Exercise directions.
Use the column "5 Jawesome Things" to answer these questions.
1. Who wrote and directed the debate episode of Parks and Rec?
2. What is the title of the third book in the series that Game of Thrones belongs to?
3. Which song on the Gotye album is the writer's favorite of his takes on different genres?
**** Selected extract
5 Jawesome Things for the week of April 27, 2012

Another week with bonus Jawesome to make up for missing last week’s column.

1. Parks and Rec

Recently, 30 Rock has gotten some flack for just being a joke machine with little thought for character or plot. I can’t really argue against that, though I still really like the show. Parks and Rec does not have that problem. At all. The characters are what drives the show and the debate episode (written and directed by Amy Pohler) is glorious proof. It’s full of these people acting as we would expect and still being extremely funny. And then the show ends with an amazing speech by Leslie Knope which isn’t so much funny as it is just a great moment of TV. But that moment only works because we know her and her friends so well. The show couldn’t have pulled off such a real moment in its first or second season because the groundwork wasn’t laid at that time. This is proof positive that arbitrary limits on tv show running times are silly. Yes, the Brits generally like to end their shows before they get bad, The Office‘s 12 episodes and a bonus being the prime example, but just think of how much we’d miss from Parks and Rec if it had ended after two seasons.

2. Babies and weddings

Well, just the one baby. I am, of course, talking about Game of Thrones. Last week we got to one of the most shocking scenes in the second book on the tv show and it was executed much better than I expected it to be. It was a genuinely creepy scene and it gave me even more confidence in the show’s ability to get the book right. Which is good, because I’m also about 100 pages away from the end of A Storm of Swords, the third book in the series. There are so many weddings! Each one plays out differently and they are all quite fascinating. It’s an interesting thematic chorus: after each wedding the world is shifted in some small or large way and the next chapters are about the aftermath until the next wedding comes along and changes everything again. I won’t spoil who is getting married to who, but it’s all very interesting and often shocking.

3. Gotye – Making Mirrors

I guess I’m pretty late to this album, but I hadn’t even heard the super popular “Somebody that I Used to Know” until his appearance on Saturday Night Live (along with the very funny digital short parodying the songs strange but wonderful video). The rest of the album is pretty darn good, too. He goes through a lot of different genres, my favorite being his take on old-school soul, “I Feel Better”. He tries a lot of things on the album and the amazing thing is that most of them work.

4. Python

I don’t know why I watched this. I know I have a weakness for giant animal movies, but this one is one of the worst that I have seen. It is, at least, bad in a good way. I think all the proof you need is in the trailer, which shows the two brave choices that make this movie so Jawesome. The first is Wil Wheaton’s Pink Hair and the second is Casper Van Dien’s Miserable Mustache. Never before have two truly ugly folicular mistakes occupied the same screen along with a horribly rendered CGI snake and Jenny McCarthy (who has her own horrible hair). Also, there’s a silly fight scene and a protracted Psycho reference.
********
**** Data listing
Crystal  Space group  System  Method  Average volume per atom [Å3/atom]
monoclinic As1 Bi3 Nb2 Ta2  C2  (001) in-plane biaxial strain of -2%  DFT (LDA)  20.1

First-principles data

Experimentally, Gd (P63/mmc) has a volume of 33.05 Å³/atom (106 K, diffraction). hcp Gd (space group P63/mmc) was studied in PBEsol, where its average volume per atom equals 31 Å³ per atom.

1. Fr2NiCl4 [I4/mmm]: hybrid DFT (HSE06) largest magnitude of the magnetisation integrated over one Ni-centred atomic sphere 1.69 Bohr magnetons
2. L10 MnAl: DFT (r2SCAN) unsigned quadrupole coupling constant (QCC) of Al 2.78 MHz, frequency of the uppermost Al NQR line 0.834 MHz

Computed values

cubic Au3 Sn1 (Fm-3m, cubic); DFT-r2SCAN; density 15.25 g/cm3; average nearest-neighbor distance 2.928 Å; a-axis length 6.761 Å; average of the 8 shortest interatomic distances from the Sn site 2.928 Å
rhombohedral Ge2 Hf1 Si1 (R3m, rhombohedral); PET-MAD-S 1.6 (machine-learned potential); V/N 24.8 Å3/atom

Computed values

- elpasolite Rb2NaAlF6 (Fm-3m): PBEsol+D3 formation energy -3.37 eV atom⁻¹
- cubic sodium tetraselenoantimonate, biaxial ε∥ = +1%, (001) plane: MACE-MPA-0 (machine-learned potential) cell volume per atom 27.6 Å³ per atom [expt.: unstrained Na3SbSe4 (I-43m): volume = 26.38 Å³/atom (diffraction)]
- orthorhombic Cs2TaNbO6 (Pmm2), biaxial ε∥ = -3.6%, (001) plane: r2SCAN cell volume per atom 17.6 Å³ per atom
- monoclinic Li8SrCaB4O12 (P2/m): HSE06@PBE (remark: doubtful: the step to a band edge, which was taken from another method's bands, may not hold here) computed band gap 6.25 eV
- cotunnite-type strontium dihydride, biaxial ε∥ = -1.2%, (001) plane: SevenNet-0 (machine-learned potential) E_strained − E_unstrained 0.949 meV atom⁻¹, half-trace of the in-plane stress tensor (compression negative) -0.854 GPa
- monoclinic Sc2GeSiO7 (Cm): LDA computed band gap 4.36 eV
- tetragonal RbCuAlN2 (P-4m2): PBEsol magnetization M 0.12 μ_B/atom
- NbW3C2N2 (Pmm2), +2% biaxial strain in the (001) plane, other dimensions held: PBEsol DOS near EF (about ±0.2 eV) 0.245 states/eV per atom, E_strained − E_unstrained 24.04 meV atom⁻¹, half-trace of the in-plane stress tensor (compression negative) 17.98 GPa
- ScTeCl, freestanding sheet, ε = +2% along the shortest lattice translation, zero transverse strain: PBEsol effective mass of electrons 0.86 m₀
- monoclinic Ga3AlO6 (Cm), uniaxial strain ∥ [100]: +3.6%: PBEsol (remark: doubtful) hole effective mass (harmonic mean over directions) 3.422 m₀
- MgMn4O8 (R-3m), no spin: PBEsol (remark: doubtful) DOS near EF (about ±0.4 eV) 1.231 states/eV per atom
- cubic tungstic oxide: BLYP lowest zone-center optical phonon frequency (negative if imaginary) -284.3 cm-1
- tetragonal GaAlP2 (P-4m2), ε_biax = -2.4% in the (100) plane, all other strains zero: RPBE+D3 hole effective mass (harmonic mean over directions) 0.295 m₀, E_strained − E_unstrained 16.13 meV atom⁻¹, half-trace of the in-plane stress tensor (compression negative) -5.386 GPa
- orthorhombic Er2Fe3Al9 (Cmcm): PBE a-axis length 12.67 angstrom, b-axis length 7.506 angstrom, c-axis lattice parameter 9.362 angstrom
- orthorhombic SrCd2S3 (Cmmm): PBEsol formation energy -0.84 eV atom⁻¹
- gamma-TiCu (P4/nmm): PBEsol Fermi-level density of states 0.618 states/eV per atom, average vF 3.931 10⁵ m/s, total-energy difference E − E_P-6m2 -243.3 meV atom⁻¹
********
Reply.
1. Amy Pohler
2. A Storm of Swords
3. "I Feel Better"